Text segment:

[Start of section]

Init_process_group times out without an error (ProcessGroupGloo)

Hi there,

I’m trying to add support to spread my batches across multiple NVIDIA GPU’s when training.
To do this I’ve followed PyTorch documentation outlining that I must start a process group. This is done like so:

dist.init_process_group(
    backend="gloo", 
    init_method="file:///C:/Users/thefi/Voice-Cloning-App-MGPU/distributed_logging",
    world_size=2, 
    timeout=datetime.timedelta(0, 180),
    rank=0
)

The distributed_logging file is generated but after 3 minutes I get the following error:

dist.init_process_group(\n  File \"C:\\Users\\thefi\\MiniConda3\\envs\\vc\\lib\\site-packages\\torch\\distributed\\distributed_c10d.py\", line 439, in init_process_group\n    _default_pg = _new_process_group_helper(\n  File \"C:\\Users\\thefi\\MiniConda3\\envs\\vc\\lib\\site-packages\\torch\\distributed\\distributed_c10d.py\", line 517, in _new_process_group_helper\n    pg = ProcessGroupGloo(\nRuntimeError: Wait timeout\n"}

Unfortunately, it does not specify why the timeout occurs.
Other things to note:

  1. This training process is being imported as a function in a Thread and not run from the command line
  2. This is on windows, therefore I can only use gloo as the backend

If you are using world_size=2, you need two processes (one with rank 0 and one with rank 1) otherwise with a single process you will see a timeout caused due to the system waiting for one missing process.

Could you elaborate on what you mean. Do you mean I need to running instances of this code in different processes?

Do you mean I need to running instances of this code in different processes?

[End of section]

Task item:
Does each statement agree with the forum thread on the init_process_group timeout above? Answer yes or no and quote the deciding words.
1. The distributed_logging file gets created.
2. The poster runs the training process from the command line.
3. A world size of 2 requires two processes.

Information supplied:
[Start of section]

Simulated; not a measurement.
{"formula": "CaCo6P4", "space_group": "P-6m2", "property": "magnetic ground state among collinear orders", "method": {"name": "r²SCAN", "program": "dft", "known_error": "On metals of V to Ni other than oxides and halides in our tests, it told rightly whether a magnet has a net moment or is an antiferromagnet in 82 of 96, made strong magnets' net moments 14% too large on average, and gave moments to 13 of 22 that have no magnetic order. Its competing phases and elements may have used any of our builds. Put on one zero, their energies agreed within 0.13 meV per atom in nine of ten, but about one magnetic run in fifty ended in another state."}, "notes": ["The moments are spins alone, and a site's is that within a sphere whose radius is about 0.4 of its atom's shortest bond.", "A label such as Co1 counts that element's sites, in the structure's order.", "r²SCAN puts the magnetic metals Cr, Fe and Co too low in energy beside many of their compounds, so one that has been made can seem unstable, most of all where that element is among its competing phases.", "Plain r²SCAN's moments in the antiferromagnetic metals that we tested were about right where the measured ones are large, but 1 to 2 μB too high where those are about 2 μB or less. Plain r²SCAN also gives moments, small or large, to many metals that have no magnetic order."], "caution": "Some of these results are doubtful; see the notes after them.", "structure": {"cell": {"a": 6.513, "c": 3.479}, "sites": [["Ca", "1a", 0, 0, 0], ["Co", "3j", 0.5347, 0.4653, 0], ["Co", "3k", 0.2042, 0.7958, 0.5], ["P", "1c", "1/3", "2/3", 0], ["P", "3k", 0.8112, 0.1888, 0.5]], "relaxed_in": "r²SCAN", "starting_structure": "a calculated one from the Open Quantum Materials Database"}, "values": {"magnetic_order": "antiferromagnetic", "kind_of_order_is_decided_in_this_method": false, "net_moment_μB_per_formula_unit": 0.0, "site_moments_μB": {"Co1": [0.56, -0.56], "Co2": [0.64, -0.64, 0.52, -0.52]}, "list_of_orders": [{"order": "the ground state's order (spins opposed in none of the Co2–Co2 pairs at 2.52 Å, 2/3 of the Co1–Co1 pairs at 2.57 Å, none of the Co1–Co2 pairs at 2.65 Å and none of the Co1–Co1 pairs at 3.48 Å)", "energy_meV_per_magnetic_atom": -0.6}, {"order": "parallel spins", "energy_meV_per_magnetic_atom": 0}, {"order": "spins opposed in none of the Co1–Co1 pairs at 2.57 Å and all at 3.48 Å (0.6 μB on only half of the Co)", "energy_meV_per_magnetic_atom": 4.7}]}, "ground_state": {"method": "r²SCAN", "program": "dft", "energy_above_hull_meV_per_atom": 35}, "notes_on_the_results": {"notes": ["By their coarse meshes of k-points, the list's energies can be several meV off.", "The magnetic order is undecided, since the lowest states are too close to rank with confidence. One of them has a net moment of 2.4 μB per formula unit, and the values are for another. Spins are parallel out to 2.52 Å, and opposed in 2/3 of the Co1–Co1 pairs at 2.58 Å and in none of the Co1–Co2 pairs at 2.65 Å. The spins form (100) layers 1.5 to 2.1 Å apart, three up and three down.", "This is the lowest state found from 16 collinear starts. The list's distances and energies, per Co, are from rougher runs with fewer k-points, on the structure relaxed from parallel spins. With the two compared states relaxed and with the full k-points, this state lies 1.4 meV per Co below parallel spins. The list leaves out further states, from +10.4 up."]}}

[End of section]

Reply to the task:
1. Yes: "The distributed_logging file is generated".
2. No: "This training process is being imported as a function in a Thread and not run from the command line".
3. Yes: "If you are using world_size=2, you need two processes".